How do you find the particular solution to ysqrt(1-x^2)y'-x(1+y^2)=0 that satisfies y(0)=sqrt3?

1 Answer
Dec 31, 2016

Use the separation of variables method, integrate both sides, and then use the specified point to evaluate the constant.

Explanation:

Given: ysqrt(1 - x^2)y' - x(1 + y^2) = 0; y(0) = sqrt(3)

Use the notation dy/dx for y':

ysqrt(1 - x^2)dy/dx - x(1 + y^2) = 0

Move the second term to the right side:

ysqrt(1 - x^2)dy/dx = x(1 + y^2)

Multiply both sides of the equation by dx/(sqrt(1 - x^2)(1 + y^2))
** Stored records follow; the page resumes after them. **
# ML estimates for known or invented materials (not simulated directly)

| formula | symmetry | system | theory | remark | result |
|---|---|---|---|---|---|
| ZrH$_2$ (112) (I4/mmm)/HfO$_2$ (100) (P4$_2$/nmc) Schottky contact | - | - | ML-r2SCAN+rVV10 with HSE06 band edges | this method failed a lab check | n-type Schottky barrier height 1.72 eV |
| MnCuGe$_2$IrPd$_2$Pt | F$\bar{4}$3m, cubic | - | ML-DFT (r2SCAN) | - | E$_f$ -0.33 eV per atom |
| ZnSnSb$_2$ (110) (I$\bar{4}$2d) covered by HoRh (100) (Pm$\bar{3}$m) | - | - | ML-r2SCAN+rVV10 | this method failed a lab check | interface separation energy 2.80 J m⁻² |
| BaGeSe$_3$ | C2/m, monoclinic | - | ML-r2SCAN+rVV10 | - | hole effective mass m$_h$* 0.85 mₑ |
| a-Hf$_{0.6}$Ta$_{0.4}$O$_{2.2}$ in contact with GaP | - | - | ML-r2SCAN with hybrid band edges | a learned potential made the glass; this method failed a lab check | conduction band offset (barrier for electrons) 1.10 eV |
| BeSi$_2$B$_2$O$_8$ (101) surface | I4$_1$/acd, tetragonal | - | ML-DFT (r2SCAN) | - | E$_{vac}$ − E$_{VBM}$ 7.52 eV |
| ordered In$_{0.5}$Ga$_{0.5}$As (010) surface | Pna2$_1$, orthorhombic | from the bulk band edges | ML-hybrid DFT (HSE06) | - | E$_{vac}$ − E$_{VBM}$ 5.23 eV |
| NaAl$_5$P$_4$Te$_2$ | I$\bar{4}$m2, tetragonal | P-on-Te antisite defect | ML-r2SCAN with HSE06 band edges | further charges may be stable | E(0/−) - E$_{VBM}$ 0.45 eV |
| Y$_2$Bi$_5$Pd$_2$Rh | Cmc2$_1$, orthorhombic | - | ML-DFT (r2SCAN) | - | electron-phonon resistivity at 300 K 86 μΩ·cm |
| KGa$_3$ (103) surface | I$\bar{4}$m2, tetragonal | from the bulk band edges | ML-DFT (r2SCAN) | - | E$_{vac}$ − E$_{VBM}$ 3.27 eV |
| interface between Ta (110) and CaTiO$_3$ (100) | - | - | ML-r2SCAN+rVV10 | this method failed a lab check | work of interfacial separation per unit area 2.27 J m⁻² |
| a-HfO$_2$ with a largely disordered RuMg overlayer | - | - | ML-DFT (r2SCAN) | a learned potential made the glass; this method failed a lab check | effective work function of the metal on the dielectric 3.77 eV |
| BiI$_3$ (0001) (R$\bar{3}$)/Ag$_2$ZnSiS$_4$ (010) (Pc) stack | - | - | ML-r2SCAN+rVV10 with HSE06 band edges | - | VBO (BiI$_3$ relative to Ag$_2$ZnSiS$_4$) -0.27 eV |
| PaOAg$_2$ | R3m, rhombohedral | - | ML-r2SCAN+rVV10 | - | E$_f$ -1.26 eV per atom |
| Mn$_7$Si$_3$O$_{20}$ | Cm, monoclinic | - | ML-hybrid DFT (HSE06) | - | predicted energy band gap 2.92 eV |
| Y$_2$ZrSnGe$_4$O$_{14}$ | C2, monoclinic | - | ML-hybrid DFT (HSE06) | - | predicted energy band gap 4.08 eV |
| La$_5$O$_2$NSe$_4$ (010) surface | C2/m, monoclinic | from the bulk band edges | ML-hybrid DFT (HSE06) | - | E$_{vac}$ − E$_{VBM}$ 4.57 eV |
| suzukiite (BaVSi$_2$O$_7$) | - | - | ML-r2SCAN+U and HSE06 | - | static dielectric constant 7.5 |
| interface between Tl (0001) and MgWO$_4$ ($\bar{1}$11) | - | - | ML-r2SCAN+rVV10 | this method failed a lab check | work of interfacial separation per unit area 0.40 J m⁻² |
| Na2HgSrF6 | Pna21 | - | ML-r2SCAN+U | without LO-TO splitting | highest optical phonon frequency at Γ 419 cm^-1 |
| Co3Mg | Pmmn | (001) surface | an ML model of the study of adsorption in HSE06 (starting from r2SCAN+rVV10's structures) | - | HSE06 adsorption energy of CO -1.33 eV |
| non-crystalline 62.6La$_2$O$_3$-37.4SnO$_2$ (mol%) | - | - | ML-DFT (r2SCAN) | a learned potential made the glass | static dielectric constant 23.1 |
| Ir (110) contact to monolayer GaSe | - | - | ML-r2SCAN+rVV10 with HSE06 band edges | this method failed a lab check | n-type Schottky barrier height 0.99 eV |
| InGaAs (In content 31.25%)/CdMgS (Cd content 6.25%) heterojunction (substrate: CdS(001)) | - | - | ML-HSE06 + spin-orbit coupling | this method failed a lab check | VBO (In$_{0.3125}$Ga$_{0.6875}$As relative to Cd$_{0.0625}$Mg$_{0.9375}$S) 2.19 eV |
| interface between Rh (111) and VB (111) | - | - | ML-r2SCAN+rVV10 | this method failed a lab check | work of interfacial separation per unit area 5.27 J m⁻² |
| YSc$_4$Co$_{12}$Ru$_6$Ag$_2$B$_{10}$ (12$\bar{3}$2) surface | R3m, rhombohedral | - | ML-BEEF-vdW, on RPBE's structures | - | energy of adsorption E$_{ad}$ of hydrogen at the BEEF-vdW level -0.77 eV |
| Li$_8$N$_2$O$_9$ | P$\bar{1}$, triclinic | native O interstitial, defect formation energy minimized over growth conditions | ML-r2SCAN with HSE06 band edges | further charges may be stable | formation energy with the Fermi level at midgap 2.19 eV |
| Sc$_2$Np$_3$O$_8$ | P$\bar{1}$, triclinic | - | ML-PBEsol+U | - | static dielectric constant 23.0 |
| Ra$_2$SrUO$_6$ | Pca2$_1$, orthorhombic | - | ML-DFT (r2SCAN) | - | hole effective mass m$_h$* 3.18 mₑ |
| a-HfO$_2$ with an AlCd overlayer, with 4.5 O/nm² at the interface | - | - | ML-DFT (r2SCAN) | a learned potential made the glass; this method failed a lab check | effective work function of the metal on the dielectric 3.71 eV |
| Ra$_{10}$Ge$_6$Pt$_9$O$_{40}$ | P2$_1$/m, monoclinic | - | ML-hybrid DFT (HSE06) | - | clamped-ion dielectric permittivity ε(∞) 4.09 |
| MoSi$_2$ | R$\bar{3}$m, rhombohedral | Si vacancy (V$_\text{Si}$) diffusion, path: the easiest | ML-r2SCAN on a learned potential's paths | - | migration barrier E$_m$ 0.43 eV |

y/(1 + y^2)dy = x/sqrt(1 - x^2)dx

Integrate both sides:

inty/(1 + y^2)dy = intx/sqrt(1 - x^2)dx

(1/2)ln(1 + y^2) = -sqrt(1 - x^2) + C

Multiply both sides by 2:

ln(1 + y^2) = -2sqrt(1 - x^2) + C

Use the exponential function:

1 + y^2 = e^(-2sqrt(1 - x^2) + C)

Adding a constant in the exponent is the same as multiplying by a constant:

1 + y^2 = Ce^(-2sqrt(1 - x^2))

Subtract 1 from both sides:

y^2 = Ce^(-2sqrt(1 - x^2)) - 1

Square root both sides:

y = +-sqrt(Ce^(-2sqrt(1 - x^2)) - 1)" [1]"

Use the point to solve for C, substitute 0 for x and sqrt(3) for y:

sqrt(3) = +-sqrt(Ce^(-2sqrt(1 - 0^2)) - 1)

The above equation can only be true, if we can drop the +- and make it only positive:

sqrt(3) = sqrt(Ce^(-2sqrt(1 - 0^2)) - 1)

Square both sides and solve for C:

3 = Ce^-2 - 1

4 = Ce^-2

C = 4e^2

Substitute 4e^2 for C and remove the +- in equation [1]:

y = sqrt((4e^2)e^(-2sqrt(1 - x^2)) - 1)